But now, all of those startups have closed as more DTC brands look to open stores of their own. Showfields, a competitor, began closing stores and then went bankrupt last year.

As Beauty Independence first reported, the retailer alerted active vendors of all store closures on January 19, saying it’s in touch with vendors to finalize “outstanding finances,” including waiving invoices to brands for the month of January. But according to brand partners, communication by the retailer has been minimal to non-existent in the months leading up to the shutdown.

Now, brand partners await word on the end of their contracts with the retailer. One company resorted to requesting payment publicly on Neighborhood Goods’ Instagram page; On January 10, activewear brand Héros commented on a months-old Neighborhood Goods post: “Could someone please respond to our emails. We have outstanding invoices that are six months past due and we need payment.”

 Another brand is currently awaiting outstanding invoices from the retailer. 
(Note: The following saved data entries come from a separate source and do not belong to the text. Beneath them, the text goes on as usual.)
Computed values

DFT (PBEsol) run on Cd₃SnS₄ (Pm-3m) finished: volume = 20.4 Å³/atom
DFT (PBE) run on Ge₂SnTiO₆ (R3m) finished: elastic constant C13 = 59.21 GPa, elastic constant C33 = 140.2 GPa, elastic constant C44 = 27.13 GPa, Poisson's ratio (Hill average) = 0.353, longitudinal speed of sound in a polycrystal = 5.598 km/s, transverse speed of sound in a polycrystal = 2.671 km/s
DFT (PBE) run on LiScCoH₅ (P4/nmm), ε_biax = +1.5% in the (001) plane finished: theoretical smallest direct gap = 0.171 eV
LAK run on PbSi₅Ge₆ (Cm) (remark: doubtful) finished: mean electron mass = 0.30 m_e
rev-vdW-DF2 run on PtMoSe₃Te (P3m1) finished: energy of formation = -0.17 eV/atom
PBE+U run on Gd₄Ir₇Ga₆ (Im-3m) finished: largest spin moment on one atom = 6.890 μB
DFT (PBEsol) run on NaAlGe (P4/nmm) finished: density of states within about 0.2 eV of the Fermi level = 0.149 states/eV per atom
DFT-LDA run on ordered In₀.₂Ga₀.₈Sb (R3m), under uniaxial strain of -1.5% in the [0001] direction, other dimensions fixed finished: energy relative to the unstrained cell = 2.204 meV/atom, uniaxial stress, positive in tension = -1.586 GPa
DFT (PBE) run on BaSrTi₂O₆ (Fm-3m), ε_[001] = -1.6%, uniaxial finished: density = 5.510 g/cm³, mean distance to the nearest neighbour = 2.145 Å, shortest distance from O to its first shell of neighbours = 1.961 Å, longest distance from O to its first shell of neighbours = 2.001 Å, mean transverse strain = 0.421 %
PBEsol+D3(BJ) run on beta-SiC finished: volume = 10.2 Å³/atom; vs measured: volume 10.35 Å³/atom (diffraction)
EAM (force field) run on FePd₂PtNi₄ (P4mm), ε_[001] = +2.25%, uniaxial finished: volume = 12.4 Å³/atom
PBE+D3(BJ) run on SbVC₂ (R3m) (remark: without LO-TO splitting) finished: top optical phonon = 708 cm-1
DFT (PBEsol) run on AgLaO₂ (P6₃/mmc) (remark: without LO-TO splitting) finished: top optical phonon = 628 cm-1
GFN1-xTB (tight binding) run on In2Ga3AlN6 (P3m1) finished: bulk modulus = 90 GPa
r2SCAN meta-GGA run on Ga₄P₂AsSb (Amm2), ε_[100] = -1.5%, uniaxial finished: longest distance from Sb to its first shell of neighbours = 2.572 Å, mean transverse strain = 0.320 %
DFT (PBE) run on AlSb (F-43m) finished: volume = 30.3 Å³/atom; vs measured: volume 28.86 Å³/atom (diffraction)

“We haven’t been paid since last summer, so we stopped sending them products,” the brand’s founder said. The way contracts typically work with Neighborhood Goods is that a brand sends a shipment of items to the retailer, and receives a payment for whatever amount sold during that period.
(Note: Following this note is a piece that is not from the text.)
{"compound": "lithium iodide", "space_group": "Fm-3m", "method": "evGW0@r2SCAN", "computed band gap [eV]": 6.38, "expt.": "band gap = 6.1 eV (NaCl structure)"}
{"compound": "PbClBr", "space_group": "Pnma", "method": "HSEsol", "computed band gap [eV]": 4.25}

The aforementioned brand is currently owed “a few thousand dollars” for sales accrued at Neighborhood Goods since last year, which the founder said is “not nothing” for a bootstrapped startup. “We’ll continue to write them,” the founder said. “But at the same time trying to find water in a dry puddle may be a waste of time when you’re a growing business.” 

Alexander confirmed that the retailer is working on settling outstanding payments to vendors. “We informed our team last week and, in parallel, informed our brands and partners,” he confirmed, adding that the retailer let brands know stores will be closing over the next week or two. “From there, we’d be returning all inventory and, on the finance front, sending out final reporting and statements,” he said.

Another executive at a CPG brand that sells at Neighborhood Goods told Modern Retail her team hadn’t heard about the full closing until reading about it on Monday. It’s worth nothing that the email Neighborhood Goods had sent to brand partners on Friday came from a new email address the Neighborhood Goods team had set up for the express purpose of communicating with brands about the shutdown.

Last fall the brand reached out to its day-to-day contacts at Neighborhood Goods about carrying new products, but the emails bounced — the first sign that something might be up. This came as a surprise as up until then this brand had great experiences with the retailer, especially when it came to gaining exposure to new customers. 

After several more attempts to contact the store directly, last week the brand was alerted that the Neighborhood Goods team was downsizing. Then, finally, the startup got word of the impending closure.

“I figured all along they were scaling back, given the economic environment and how tough it must be on high burn businesses like retail,” the executive said. “So I guess this confirms my suspicions.”